Why Rise Matters to Me: Randy Block, Parents Helping Parents

Dec-2014-RandyBlockI’m the executive director of Parents Helping Parents, an organization in Massachusetts that provides parent support services. We run parent support groups and a parental stress hotline.

I learned about Rise almost 8 years ago when I was working on a project to develop a handbook for parents facing the child welfare system in Massachusetts. A member of our group invited Rise’s director, Nora McCarthy, to talk with us about Rise. I thought, “That sounds great! I’ve got to read it.”

When I need an orientation to a particular aspect of life that parents go through, I can always rely on Rise. For example, we’ve started some support groups in prison, so the Parenting from Prison issue was a great guide for me and the facilitators we trained. They all got copies. I told them, “Read this. This will give you some idea of what you will hear when you go into a prison here in Massachusetts.”

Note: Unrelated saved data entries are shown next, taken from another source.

DFT results

2H-tungsten(IV) selenide (+0.75% biaxial strain in the (0001) plane) was studied in rev-vdW-DF2, where its strain normal to the (0001) plane equals -0.344 %.
Within PET-OMat-S (machine-learned potential), the silver gold telluride AgAuTe [Cmcm] (remark: doubtful: it relaxed to a cell whose proportions differ from the given one's by over 8%) is found to have a shear modulus (Hill average) of 13.34 GPa, a Young's modulus (Hill average) of 35.24 GPa, a Poisson's ratio (Hill average) of 0.321, a longitudinal speed of sound in a polycrystal of 2.434 km/s, a transverse speed of sound in a polycrystal of 1.251 km/s and an elastic Debye temperature of 137.2 K.
Within PET-OMat-S (machine-learned potential), low-temperature Mn<sub>4</sub>Al<sub>11</sub> (+1.2% biaxial strain in the (100) plane) is found to have an energy relative to the unstrained cell of 2.485 meV/atom and a mean in-plane stress, positive in tension of 2.258 GPa.
Within DFT-PBEsol, the lead mercury zinc sulfide PbHg<sub>3</sub>Zn<sub>2</sub>S<sub>6</sub> [P3m1] is found to have a calculated band gap of 0.17 eV.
Calculated properties

r2SCAN with spin-orbit coupling gives PtSnS (Pca2<sub>1</sub>) a spin splitting at the valence edge in r2SCAN of 62 meV, a spin splitting at the conduction edge in r2SCAN of 64 meV and a valley splitting of the valence edge in r2SCAN of 62 meV.

r2SCAN with spin-orbit coupling gives InGeTe<sub>3</sub> (R-3) a spin splitting at the valence edge in r2SCAN of 0.000 meV, a Rashba coefficient of the valence edge in r2SCAN of 0.00 eV Å, a spin splitting at the conduction edge in r2SCAN of 0.000 meV, a Rashba coefficient of the conduction edge in r2SCAN of 0.00 eV Å and a valley splitting of the valence edge in r2SCAN of 0.000 meV.

r2SCAN with spin-orbit coupling predicts that K<sub>2</sub>Bi<sub>2</sub>Ta<sub>2</sub>WO<sub>12</sub> (Pc) has a spin splitting at the valence edge in r2SCAN of 0.000 meV, a linear coefficient of the valence edge's spin splitting in r2SCAN of 0.00 eV Å, a share of Rashba's pattern in the valence edge's spins in r2SCAN of 0.0 %, a spin splitting at the conduction edge in r2SCAN of 227 meV and a linear coefficient of the conduction edge's spin splitting in r2SCAN of 0.87 eV Å.

r2SCAN with spin-orbit coupling gives K<sub>5</sub>Sn<sub>2</sub>Bi<sub>2</sub>H<sub>3</sub> (P3m1) a spin splitting at the valence edge in r2SCAN of 0.000 meV, a Rashba coefficient of the valence edge in r2SCAN of 0.03 eV Å, a spin splitting at the conduction edge in r2SCAN of 11 meV, a Rashba coefficient of the conduction edge in r2SCAN of 1.41 eV Å and a share of the conduction edge's spins on one axis in r2SCAN of 50 %.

Computed values

GeTe2 (P-3m1), (11-22) surface by r2SCAN+rVV10 (remark: perhaps lowered by a distortion) -> surface energy γ 0.3 J m-2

Calculated properties

Within GGA-PBE, neutral V_Sc in InScO₃ (R32) (calculated in a cell of 40 atoms) is found to have a net spin moment of the cell of 2.999 μB and a largest spin moment on one atom of 0.397 μB. Re_Mo in molybdenite (MoS₂) (P6₃/mmc) (on 1 of 8 sublattice sites) was studied in rSCAN (remark: doubtful), where its net spin moment of the cell equals 0.249 μB and its largest spin moment on one atom equals 0.118 μB. Within LDA, Fe_Ni in IrCo₂NiAl₄ (P4/mmm) (on 1 of 4 sublattice sites) (remark: doubtful) is found to have a net spin moment of the cell of 0.003 μB. Br_Cl in Sr₂CrO₄Cl (Pbcm) (on 1 of 4 sublattice sites) was studied in r²SCAN, where its net spin moment of the cell equals 4 μB and its largest spin moment on one atom equals 0.746 μB. Within GGA-PBEsol, neutral Nb_Si (site 1 of 2) in ScSi₂NbO₈ (I4̄m2) (calculated in a cell of 36 atoms) is found to have a net spin moment of the cell of 0.999 μB and a largest spin moment on one atom of 0.242 μB. Within GGA-PBE, neutral V_Zn (site 4 of 6) in Zn₆S₅Se (P1) (calculated in a cell of 24 atoms) (remark: doubtful: the moment doesn't fit the electron count, so bands are partly filled on this k-mesh) is found to have a net spin moment of the cell of 0.546 μB and a largest spin moment on one atom of 0.113 μB. Neutral Mn_Ti in MnTiO₃ (R3c) (calculated in a cell of 40 atoms) was studied in GGA-PBE, where its net spin moment of the cell equals 3 μB and its largest spin moment on one atom equals 4.261 μB. Within vdW-DF-cx, a neutral W vacancy in Cu2PtWO6 (R-3) (40-atom cell) (remark: doubtful: the moment doesn't fit the electron count, so bands are partly filled on this k-mesh) is found to have a net spin moment of the cell of 2.252 μB and a largest spin moment on one atom of 0.181 μB. N_O (site 3 of 4) in LiScBi₂O₇ (C2) (dopant: N, 7.14%) was studied in GGA-PBE, where its net spin moment of the cell equals 1 μB and its largest spin moment on one atom equals 0.672 μB. Within r²SCAN, Mn_Li (site 1 of 2) in Li₂ScInO₄ (I4̄m2) (on 1 of 8 sublattice sites) (remark: doubtful: the moment doesn't fit the electron count, so bands are partly filled on this k-mesh) is found to have a net spin moment of the cell of 5.03 μB and a largest spin moment on one atom of 4.170 μB. Si_B in K₃B₂Ta₃O₁₂ (P6̄2m) (on 1 of 4 sublattice sites) was studied in LDA+U (remark: doubtful), where its net spin moment of the cell equals 0.014 μB and its largest spin moment on one atom equals 0.002 μB. S substituting for Cl in Rb2ClI (P4/mmm) (1 in 8) was studied in GGA-PBEsol, where its net spin moment of the cell equals 1 μB.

Simulation summary

Hf5Mg in P4/mmm / PBEsol / formation energy 0.05 eV per atom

## gamma-Nb4N3 in I4/mmm, Ag substituting for Nb (5-fold site), 1 in 20
r²SCAN results
lattice parameter along the a axis: 4.414 Å
lattice parameter c: 8.607 Å
⟨d⟩ from the doped site to its 5 NNs: 2.471 Å
per-atom volume change ΔV/V0: 0.748 %

## barium zirconate in I4/mcm, #140, Au substituting for Zr (Au_Zr), 1 of 8 replaced
PBEsol results
lattice parameter along the a axis: 5.909 Å
lattice parameter c: 8.309 Å
⟨d⟩ from the doped site to its 6 NNs: 2.088 Å
per-atom volume change ΔV/V0: -0.445 %

## A-lanthanum oxide
HSE06 results
lattice parameter along the a axis: 3.919 Å
lattice parameter c: 6.139 Å
ρ: 6.626 g/cm³
mean nearest-neighbour distance: 2.430 Å
average distance d_avg from La to the 7 nearest atoms: 2.527 Å
experimental value: a = 3.945, c = 6.151 Å (hexagonal), density 6.51 g/cm³ (theoretical full density)

## stibioclaudetite (SbAsO3)
r2SCAN+D3(BJ) results
lattice parameter along the a axis: 4.569 Å
b lattice parameter: 13.04 Å
lattice parameter c: 6.752 Å
experimental value: a = 4.58, b = 13.16 Å (X-ray diffraction, on the paper's own axes)

## Ta2MoPd in P4/mmm
r²SCAN results
lattice parameter along the a axis: 3.255 Å
lattice parameter c: 6.263 Å

## La8As3PS4 in R-3m, #166, N substituting for S (N_S) (site 2 of 2), 1 of 8 replaced
r²SCAN results
lattice parameter along the a axis: 8.508 Å
lattice parameter c: 20.63 Å
⟨d⟩ from the doped site to its 6 NNs: 2.788 Å
per-atom volume change ΔV/V0: -1.835 %

## FeAs4 in C2/m, #12, Se substituting for As (Se_As) (next to 3 As and 1 Fe), 1 of 24 replaced
r²SCAN results
lattice parameter along the a axis: 10.31 Å
b lattice parameter: 3.769 Å
lattice parameter c: 4.964 Å
⟨d⟩ from the doped site to its 4 NNs: 2.518 Å
per-atom volume change ΔV/V0: 0.756 %

## wurtzite cadmium selenide in P6_3mc, #186, Sn substituting for Se (Sn_Se), 1 of 18 replaced
r²SCAN results
lattice parameter along the a axis: 4.369 Å
lattice parameter c: 7.087 Å
⟨d⟩ from the doped site to its 4 NNs: 2.804 Å
per-atom volume change ΔV/V0: 1.454 %

## AgCrTiS4 in I212121
PBEsol results
lattice parameter along the a axis: 7.136 Å
b lattice parameter: 7.232 Å
lattice parameter c: 9.987 Å

## Zr2WTi2C5 in R3m, #160, Hf substituting for Zr (Hf_Zr) (site 1 of 2), 1 of 8 replaced
r²SCAN results
lattice parameter along the a axis: 3.170 Å
lattice parameter c: 38.83 Å
⟨d⟩ from the doped site to its 6 NNs: 2.289 Å
per-atom volume change ΔV/V0: -0.237 %

## Hf2AlGe4 in P-4m2, #115, Zn substituting for Al (Zn_Al), 12.5% Zn substitution
r²SCAN results
lattice parameter along the a axis: 3.744 Å
lattice parameter c: 9.278 Å
⟨d⟩ from the doped site to its 4 NNs: 2.470 Å
per-atom volume change ΔV/V0: -0.224 %

## Cd2SnSi2O8 in C2/m, #12, F substituting for O (F_O) (site 2 of 4), 1 of 16 replaced
r²SCAN results
lattice parameter along the a axis: 13.43 Å
b lattice parameter: 3.050 Å
lattice parameter c: 10.41 Å
⟨dNN⟩ at the dopant site: 1.625 Å
per-atom volume change ΔV/V0: 2.412 %

## SnZrGe2O7 in C2, #5
HSE06 results
lattice parameter along the a axis: 7.203 Å
b lattice parameter: 8.810 Å
lattice parameter c: 4.862 Å

## ZrPd7As2 in I4/mmm, #139, Ta substituting for Zr (Ta_Zr), 1 of 5 replaced
r²SCAN results
lattice parameter along the a axis: 4.049 Å
lattice parameter c: 20.06 Å
⟨d⟩ from the doped site to its 12 NNs: 2.793 Å
per-atom volume change ΔV/V0: -0.325 %

## Ti3TaRu2 in P4/mmm, #123, Mo substituting for Ta (Mo_Ta), 1 of 4 replaced
r²SCAN results
lattice parameter along the a axis: 3.072 Å
lattice parameter c: 9.706 Å
⟨d⟩ from the doped site to its 14 NNs: 2.959 Å
per-atom volume change ΔV/V0: -0.860 %

## EuCoGe3 in I4mm
PBEsol results
lattice parameter along the a axis: 4.242 Å
lattice parameter c: 9.773 Å
experimental value: a = 4.319, c = 9.885 Å (BaNiSn3-type tetragonal, single crystal, x-ray diffraction)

 One really good story was from Spring 2009 issue, “Baby Girl vs. The Game: Am I strong enough to give up the streets?”

At Parents Helping Parents, we run a traditional parent support group. The group discussions are based on whatever the parents want to talk about. But I have some copies of Rise that I always carry with me, and every so often I will give a parent a story because I think it will resonate with them.

Sometimes the parents tell me they read it and enjoyed it. Other times they don’t mention it. That’s OK. It’s part of our approach just to give people privacy and to respect their space as much as possible.

Rise grounds me and it grounds our other facilitators. If we want to support parents who are trying to get their kids back, we need to understand the difficulty of that struggle. I haven’t gone through the stresses and trials that people go through in the child welfare system, so I have to learn from people who have. One way I learn is by reading, so Rise is immensely helpful.

Being judgmental doesn’t get you anywhere. If you immerse yourself in someone else’s story, and put yourself in somebody else’s place, it’s a lot easier to be supportive.